10. Walking into 150 Beacon Street, a former governor’s mansion in the Back Bay, in April 1983 to apply for a job as a library assistant. Looking around at the beautiful Victorian interiors and thinking, “I hope I get to work in this special place!”
9. Participating in Majestic Clean-Up Day in 1986, where faculty, staff, and administrators rolled up their sleeves and worked together to clear out decades of trash and debris, so that this worn-out old movie theater could be returned to its original use as a legitimate theater.
8. Feeling proud to work at Emerson in the early 1990s, when it was one of the first colleges in Boston to extend healthcare benefits to the same-sex partners of gay and lesbian staff and faculty.
7. Volunteering as an usher at the Majestic and seeing many great performances sponsored by Boston Lyric Opera and Dance Umbrella for free!
6. Working with Library staff and Emerson’s first-rate construction and facilities crews to move the library to a new location at 120 Boylston in the summer of 1999, just six short months after we first got the news that we would be moving.
5. Serving as curator of the Huret & Spector Gallery and working with alumni (Judy Huret, Iris Burnett, and Susie McNally) and faculty (Lauren Shaw, Cher Knight, Mirta Tocci, Craig Freeman, and Tim Jozwick) to present exhibitions there.
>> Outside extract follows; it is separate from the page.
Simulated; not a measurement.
{"material": "rutile TiO₂ with 2 B for Ti and 1 O vacancy in 12 formula units, in the lowest arrangement found, stress-free", "wanted": "its permittivity, soft modes and gap, as a capacitor's dielectric", "series": ["rutile TiO₂ with 2 M for Ti and 1 O vacancy in 12 formula units, in the lowest arrangement found, stress-free: M changes", "rutile TiO₂ with n times 2 B for Ti and 1 O vacancy, in the lowest arrangement found, stress-free: the share changes"], "method": "Plane-wave PAW DFT in VASP 6.6.1 (a patched build, r10), at 0 K and without spin, in a neutral periodic cell, Ti₁₀B₂O₂₃. It has a cutoff of 600 eV, mostly the GW potentials, a correction for Pulay stress, and 8 k-points, moved a quarter of a step off Γ. The learned potential PET-MAD relaxed all 38 distinct arrangements of the added and missing atoms. It then searched for distortions from 212 shaken starts, and PBEsol relaxed its lowest 4 minima and went on from the lowest. The arrangements had two searches, of which the second and longer favoured symmetric ones, and replaced the first only if PBEsol put it 3 meV per formula unit lower. As the cell repeats, its added B atoms form endless rows of sites under 4.7 Å apart. Each functional relaxed the atoms and the lattice itself, and went on downhill wherever a vibration at Γ was unstable, alone or with a strain, whose stiffness was taken from the learned potential. So only distortions with this cell's period were tried. Force constants are by central differences: along all 102 directions in PBEsol, and along the soft and polar ones (18 in r²SCAN+rVV10 and 21 in the LDA) in the others, with PBEsol's between the rest. Optical permittivities and Born charges are by perturbation theory, which VASP doesn't have for meta-GGAs. So each permittivity that is labelled r²SCAN+rVV10 has that functional's structure and forces, but PBEsol's optical part and Born charges on that structure. For fields of 1 MV/cm, the atoms are relaxed at fixed strain under the field's forces on their zero-field Born charges, with the symmetry that the field leaves. Gaps are on a finer mesh through Γ. A hybrid's is for the r²SCAN+rVV10 structure, as PBEsol's gap there plus the hybrid's change from it on a coarse mesh. The dielectric-dependent hybrid is PBE0 with its share of exact exchange set to 1 over PBEsol's mean optical permittivity there.", "definitions": "Permittivities are relative and at fixed strain, for one domain with classical ions at 0 K, and have no part from moving walls, hopping defects or carriers. a, b and c are the conventional axes of the ideal rutile structure, as this cell deforms them. Where it shears them, values along a, b and c are along the three perpendicular directions that lie nearest to them. A mean is a third of the trace. A numerical range is for every force constant being 0.1 eV/Å² stiffer or softer, and a permittivity is given as over a value where a direction that carries a dipole is too flat to resolve. The permittivity between two fields is the change in electric displacement over the change in field, each applied to the relaxed cell. An axis's soft mode is the lowest transverse vibration that gives at least a tenth of the ions' permittivity along it, or else the one that gives most. A negative frequency is an imaginary one. A polar distortion is one that allows a polarisation which the ions on their ideal sites wouldn't, and may be only a dopant's off-centring. Shifts are from the nearest ideal sites, less the anions' mean shift. Their polarisation has no part from the electrons, and includes that of the atoms that move around a dopant or vacancy, which isn't ferroelectricity. Space groups hold within 0.012 Å, and coordinations are Hoppe's effective ones. A cell's framework is the bonds of the cations on Ti's sites, up to 1.3 times each one's mean length. The cell counts as its phase while it keeps most of the ideal framework's bonds, gains few others, and keeps roughly its shape, so it may be tilted, distorted, or rebuilt around a dopant.", "known_errors": ["Against measurements, where the first method is judged by marks that were set beforehand. In these checks alone, a cell with any polar distortion counts as having a 1/ε of 0, since none of the measured crystals is ferroelectric.", "1/ε of rutile, anatase, SnO₂ and GeO₂ at room temperature, in r²SCAN+rVV10, PBEsol and the LDA: 7 values are off by a mean 27%, 31% and 21%, or with signs −23%, −31% and −19% (mark 20%). That misses.", "1/ε of rutile, titanates and BaZrO₃ under 50 K, in r²SCAN+rVV10, PBEsol and the LDA: 6 values are off by a mean 32%, 49% and 32%, or with signs −27%, −49% and −2.0% (mark 20%). That misses.", "1/ε between undoped oxides or their axes, in r²SCAN+rVV10, PBEsol and the LDA: 20 changes are off by 23%, 24% and 25% of their mean size (mark 50%); the sign is right in 20, 20 and 20 of 20 (mark 80%). That passes. Scored again afterwards, with each polar cell's own permittivity: 20 changes are off by 24%, 26% and 25% of their mean size; the sign is right in 20, 19 and 20 of 20.", "1/ε with doping or alloying, in rutile, perovskites and MgO, where Al in rutile has only a sign, in r²SCAN+rVV10, PBEsol and the LDA: 7 changes are off by 132%, 122% and 137% of their mean size (mark 50%); the sign is right in 8, 6 and 7 of 10 (mark 80%). That misses. Scored again afterwards, with each polar cell's own permittivity: 7 changes are off by 62%, 72% and 62% of their mean size; the sign is right in 8, 7 and 7 of 10.", "SrTiO₃'s permittivity between ±1 MV/cm at room temperature, from a fit that is probably extrapolated, and which of two directions in rutile a field lowers more, in r²SCAN+rVV10, PBEsol and the LDA: 1 value is off by 39%, 54% and 17%, or with signs 39%, 54% and 17% (mark 30%); the sign is right in 1, 1 and 1 of 1 (mark 100%). That misses.", "Undoped oxides' soft modes at room temperature, in r²SCAN+rVV10, PBEsol and the LDA: 11 values are off by a mean 17%, 27% and 15%, or with signs −14%, −27% and −9% (mark 15%). That misses.", "Undoped oxides' lattice constants at room temperature, in r²SCAN+rVV10, PBEsol and the LDA: 12 values are off by a mean 0.2%, 0.3% and 1.2%, or with signs −0.2%, −0.3% and −1.2% (mark 0.5%). That passes.", "Undoped oxides' optical permittivity, which for the first method is PBEsol's on its structure, in r²SCAN+rVV10, PBEsol and the LDA: 7 values are off by a mean 15%, 16% and 15%, or with signs 15%, 16% and 15% (mark 10%). That misses.", "Undoped oxides' gaps, mostly optical ones, in HSE06, the dielectric-dependent hybrid, r²SCAN+rVV10, PBEsol and the LDA: 18 values are off by a mean 8%, 6%, 29%, 42% and 40%, or with signs −2.6%, 3.0%, −29%, −42% and −40% (mark 10%); 11 changes are off by 38%, 20%, 38%, 48% and 43% of their mean size (mark 50%); the sign is right in 10, 11, 10, 9 and 10 of 11 (mark 80%). That passes.", "Undoped rutile TiO₂ is much too soft here. Its permittivity in r²SCAN+rVV10 is about 270 along a and 440 along c, against a measured 90 and 167 at room temperature, and 115 and 251 at 4 K (Samara and Peercy). So it probably turns polar too readily with strain or dopants. In PBEsol even the stress-free crystal distorts, by its vibration at (½, ½, ¼), which the real one doesn't.", "A ferroelectric cell's permittivity is that of one frozen domain. So a dopant or strain that makes it more polar can lower it here, and yet raise it at room temperature, by bringing the Curie point nearer. No such permittivity has a check against measurements.", "A finer k-mesh moved a soft mode's force constant by up to 0.1 eV/Å² in rutile, anatase and SrTiO₃, which is about 3% of a permittivity of 100, and 30% of one of 1,000. Equivalent axes can differ by as much. Four cases were repeated whole on finer meshes, which moved their gaps by under 1%.", "In the first 63 repeats in Quantum ESPRESSO, with other potentials, PBEsol's 1/ε differed by a median 3%. Soft crystals differed more: KTaO₃'s permittivity was about 330 here and 2,500 there, and BaO's 109 and 75.", "A doped cell is one arrangement, and not an average over them. In r²SCAN+rVV10, another shape of cell moved the permittivity of rutile Ti₆Al₂O₁₅ along c from 151 to 67. In PBEsol it moved the energy of quasi-random Ti₂Ga₃Ta₃O₁₆ by 75 meV per formula unit, more than its distance from anatase, and its gap from 1.75 to 2.30 eV. Dissolving Al₂O₃ in rutile costs 1.30 eV in its cell of 16 formula units, 20% less than in those of 8, 12 and 24. So the arrangement, and the cell's shape, can decide the sign of a change, and of a trend with the share."], "doubts": ["Some of these results are doubtful; see the notes after them."], "static_permittivity_along_a_b_c": {"r²SCAN+rVV10": [61.5, 74.2, 75.7], "PBEsol": [69.7, 88.0, 93.7], "LDA": [55.2, 67.0, 69.1]}, "mean_static_permittivity": {"r²SCAN+rVV10": 70.5, "PBEsol": 83.8, "LDA": 63.8}, "principal_static_permittivities": {"r²SCAN+rVV10": [60.1, 74.3, 77.0], "PBEsol": [67.0, 88.8, 95.5], "LDA": [54.0, 67.9, 69.5]}, "optical_permittivity_along_a_b_c": {"PBEsol on the r²SCAN+rVV10 structure": [6.15, 6.16, 6.78], "PBEsol": [6.12, 6.12, 6.75], "LDA": [6.2, 6.22, 6.81]}, "along c (the most polarisable axis in PBEsol)": {"static_permittivity's_numerical_range": {"r²SCAN+rVV10": [73.5, 78.2], "PBEsol": [90.0, 97.8], "LDA": [67.3, 71.1]}, "permittivity_between_fields_of_±1_MV_per_cm": {"r²SCAN+rVV10": 75.1, "PBEsol": 92.3, "LDA": 68.3}, "polarisation_gained_in_each_field_uC_per_cm2": {"r²SCAN+rVV10": [6.57, 6.55], "PBEsol": [8.04, 8.13], "LDA": [5.96, 5.96]}, "energy_stored_in_each_field_J_per_cm3": {"r²SCAN+rVV10": [3.26, 3.24], "PBEsol": [3.97, 4.03], "LDA": [2.95, 2.95]}}, "soft_mode_along_a_b_c_per_cm": {"r²SCAN+rVV10": [131, 90, 120], "PBEsol": [125, 81, 94], "LDA": [88, 142, 131]}, "its_share_of_the_ions'_permittivity": {"r²SCAN+rVV10": [0.12, 0.08, 0.11], "PBEsol": [0.15, 0.28, 0.16], "LDA": [0.1, 0.12, 0.12]}, "the_cell's_lowest_and_highest_optical_vibration_per_cm": {"PBEsol": [79, 1193]}, "gap_eV": {"r²SCAN+rVV10": 2.52, "PBEsol": 2.14, "LDA": 2.11, "HSE06": 3.71, "dielectric-dependent hybrid": 3.58}, "dielectric-dependent_hybrid's_share_of_exact_exchange": 0.157, "space_group": {"r²SCAN+rVV10": "P1, with a polar distortion", "PBEsol": "P1, with a polar distortion", "LDA": "P1, with a polar distortion"}, "a_b_c_A": {"r²SCAN+rVV10": [4.521, 4.669, 2.905], "PBEsol": [4.532, 4.675, 2.899], "LDA": [4.487, 4.631, 2.877]}, "angles_deg": {"r²SCAN+rVV10": [89.5, 89.9, 89.6], "PBEsol": [89.4, 89.9, 89.6], "LDA": [89.5, 89.9, 89.6]}, "volume_per_formula_unit_A3": {"r²SCAN+rVV10": 30.65, "PBEsol": 30.71, "LDA": 29.89}, "mean_polar_shift_of_Ti_along_a_b_c_A": {"r²SCAN+rVV10": [-0.054, -0.035, -0.039], "PBEsol": [-0.058, -0.037, -0.04], "LDA": [-0.062, -0.033, -0.037]}, "polarisation_of_the_ions'_shifts_by_formal_charges_uC_per_cm2": {"r²SCAN+rVV10": 21.8, "PBEsol": 22.5, "LDA": 23.0}, "what_explains_them_in_r²SCAN+rVV10": {"by_element": {"Ti": {"mean_bond_A": 1.929, "shortest_bond_A": 1.739, "coordination": 5.4, "largest_shift_A": 0.32, "mean_PBEsol_born_charge_along_a_b_c_e": [5.67, 5.82, 6.36]}, "B": {"mean_bond_A": 1.439, "shortest_bond_A": 1.386, "coordination": 3.4, "largest_shift_A": 1.65, "mean_PBEsol_born_charge_along_a_b_c_e": [2.92, 1.95, 3.66]}, "O": {"largest_shift_A": 0.48, "mean_PBEsol_born_charge_along_a_b_c_e": [-2.72, -2.7, -3.09]}}, "framework's_bonds": {"ideal": 69, "lost": 4, "new": 1}, "cations_on_the_sites_beside_each_anion_vacancy": ["B B Ti"], "valence_edge": {"over_the_mean_potential_at_the_oxygen_cores_eV": 122.65, "elements'_shares": {"O": 0.98}}, "conduction_edge": {"over_the_mean_potential_at_the_oxygen_cores_eV": 125.18, "elements'_shares": {"Ti": 0.94, "O": 0.06}}}, "changes": {"from": "rutile TiO₂, stress-free", "1000 over the mean static permittivity": {"r²SCAN+rVV10": 11.1, "PBEsol": 9.8, "LDA": 11.6, "methods_agree_on_the_sign": "yes"}, "the permittivity between fields of ±1 MV/cm along the most polarisable axis": {"r²SCAN+rVV10": -228.9, "PBEsol": -322.7, "LDA": -203.7, "methods_agree_on_the_sign": "yes"}, "the gap, in eV": {"r²SCAN+rVV10": 0.31, "PBEsol": 0.27, "LDA": 0.27, "HSE06": 0.31, "dielectric-dependent hybrid": 0.58, "methods_agree_on_the_sign": "yes"}}, "r²SCAN+rVV10_structure": {"cell_A": [[4.535, 4.683, 0.024], [4.506, -4.655, -0.014], [-0.009, -0.036, -8.714]], "fractional_positions": {"Ti": "0.0008 0.4990 0.8684; 0.9712 0.4982 0.5227; 0.5119 0.0027 0.8311; 0.0083 0.9948 0.6687; 0.5035 0.9878 0.4974; 0.0012 0.0050 0.3312; 0.4983 0.9880 0.1654; 0.0004 0.0078 0.0044; 0.4830 0.5058 0.6512; 0.4857 0.4958 0.9937", "B": "0.7923 0.6295 0.1662; 0.6032 0.3705 0.3231", "O": "0.0105 0.1978 0.8369; 0.9999 0.7995 0.8304; 0.1922 0.4966 0.6600; 0.0059 0.2017 0.4932; 0.9979 0.7950 0.5017; 0.0302 0.1756 0.1672; 0.9508 0.7865 0.1722; 0.2108 0.5165 0.0001; 0.4985 0.3060 0.8354; 0.3072 0.0166 0.6619; 0.7030 0.0150 0.6664; 0.5252 0.3164 0.4659; 0.3074 0.9711 0.3285; 0.7008 0.0108 0.3343; 0.5089 0.3060 0.1877; 0.3098 0.9833 0.0019; 0.7014 0.0226 0.9953; 0.5086 0.6957 0.8269; 0.5084 0.7090 0.5142; 0.5776 0.7049 0.1522; 0.7998 0.4880 0.6747; 0.7848 0.4955 0.3130; 0.8055 0.5051 0.0234"}}, "notes_on_the_results": {"doubts": ["The rutile cell is partly rebuilt, since its framework has 1 bond that the ideal phase lacks.", "In r²SCAN+rVV10, PBEsol and the LDA the cell is polar, so its permittivity may be a frozen ferroelectric's, and far from that at room temperature."]}, "run_times": ["a search with the learned potential PET-MAD, 3 runs (35 atoms): 171 to 416 s each on 16 vCPUs (AMD EPYC, Intel Xeon).", "a search with the learned potential PET-MAD, 3 runs (35 atoms): 229 to 436 s each on 32 vCPUs (AMD EPYC, Intel Xeon).", "PBEsol relaxation in VASP, 17 runs (35 atoms): 196 to 1,209 s each on 32 vCPUs (AMD EPYC, Intel Xeon).", "PBEsol forces on displaced atoms in VASP, 26 runs (35 atoms): 1,057 to 2,108 s each on 32 vCPUs (AMD EPYC, Intel Xeon).", "r²SCAN+rVV10 relaxation in VASP, 3 runs (35 atoms): 852 to 1,335 s each on 32 vCPUs (AMD EPYC).", "PBEsol permittivity and Born charges by perturbation theory in VASP, 3 runs (35 atoms): 840 to 2,832 s each on 32 vCPUs (AMD EPYC, Intel Xeon).", "r²SCAN+rVV10 forces on displaced atoms in VASP, 16 runs (35 atoms): 762 to 1,440 s each on 32 vCPUs (AMD EPYC, Intel Xeon).", "r²SCAN+rVV10 relaxation under constant forces in VASP, 2 runs (35 atoms): 792 to 1,041 s each on 32 vCPUs (AMD EPYC).", "r²SCAN+rVV10 levels on a fine mesh in VASP (35 atoms): 450 s on 32 vCPUs (Intel Xeon).", "PBEsol relaxation under constant forces in VASP, 2 runs (35 atoms): 164 to 173 s each on 32 vCPUs (Intel Xeon).", "PBEsol levels on a fine mesh in VASP, 4 runs (35 atoms): 368 to 426 s each on 32 vCPUs (AMD EPYC).", "LDA relaxation in VASP, 3 runs (35 atoms): 187 to 587 s each on 32 vCPUs (AMD EPYC, Intel Xeon).", "LDA forces on displaced atoms in VASP, 9 runs (35 atoms): 362 to 1,831 s each on 32 vCPUs (AMD EPYC, Intel Xeon).", "LDA permittivity and Born charges by perturbation theory in VASP (35 atoms): 955 s on 32 vCPUs (AMD EPYC).", "LDA relaxation under constant forces in VASP, 2 runs (35 atoms): 130 to 202 s each on 32 vCPUs (AMD EPYC, Intel Xeon).", "LDA levels on a fine mesh in VASP (35 atoms): 201 s on 32 vCPUs (Intel Xeon).", "HSE06 single point in VASP, 3 runs (35 atoms): 498 to 1,558 s each on 32 vCPUs (AMD EPYC, Intel Xeon).", "dielectric-dependent hybrid single point in VASP (35 atoms): 749 s on 32 vCPUs (Intel Xeon)."]}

Having the exhibition that I created with artist Karen Finley reviewed in Artforum in 2007.
4. Visiting the homes of comedy greats like Jonathan Winters, Bea Arthur, and Dick Van Dyke with Bill Dana and Jenni Matz to record oral history interviews for Emerson’s American Comedy Archives.
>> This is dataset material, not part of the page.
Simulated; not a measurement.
{"material": "Na in Mo at 550 K", "family": "solutes at the grain boundaries of liners, plugs and other chip metals", "design": {"metal": "Mo", "solute": "Na", "kelvin": 550}, "subject": "A solute's segregation to high-angle grain boundaries of a metal", "method": "The DFT code: r²SCAN with PAW at 420 eV and Gaussian smearing of 0.2 eV, extrapolated to none, with spin where the host is Co, and a starting spin on solutes that may keep one. One solute lies in a crystal of 96 to 128 atoms, or at one of three high-angle boundaries in a periodic bicrystal of 80 to 112. The learned potential PET-OMat (or PET-MAD, for Ti, and for O and F in Co, Mo and W) picks up to four sites at each, and DFT relaxes them. The boundaries' widths, the harmonic vibrations and the thermal expansion come from such a potential. White and Coghlan's isotherm combines the sites. Each energy is corrected, from DFT's stress, for the strain that the cell would release if the grain could swell or the boundary widen. The boundary's stiffness is the potential's.", "check_against_measurements": {"summary": "No usable free energy of one solute was found measured in any of these metals, so the checks are on others. On fourteen pairs in Cu, Ni, Al, Pt and Nb, the change between two solutes was 0.28 eV off, against 0.46 for predicting no change, and on ten in Fe it was 0.55 against 0.35, mostly since P and S were 1.1 and 0.7 eV too strong, with nearly every large change in the right direction. The measured values were about 0.6 of ours, so the error grows with the strength. Four pairs in hcp metals were checked, which is too few for a verdict. Ca and Y in Mg (−0.37 and −0.25 eV) were near the −0.32 and −0.27 that we derived from single boundaries' profiles (Mouhib 2024, whose own value from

3. Working with Walker 10 and Library staff to build bridges to Emerson’s neighboring communities and organizations through Alternative Spring Break Boston and other civic engagement activities.
2. Working with the Library’s collection development and technology teams to expand the Library’s collection beyond books and DVDs to include databases, online journals, streaming media, and ebooks that are available to students no matter where in the world they may be studying.
1. Exiting the Boylston T station each morning, looking around and feeling so grateful that I work at a dynamic college located in the heart of a great city.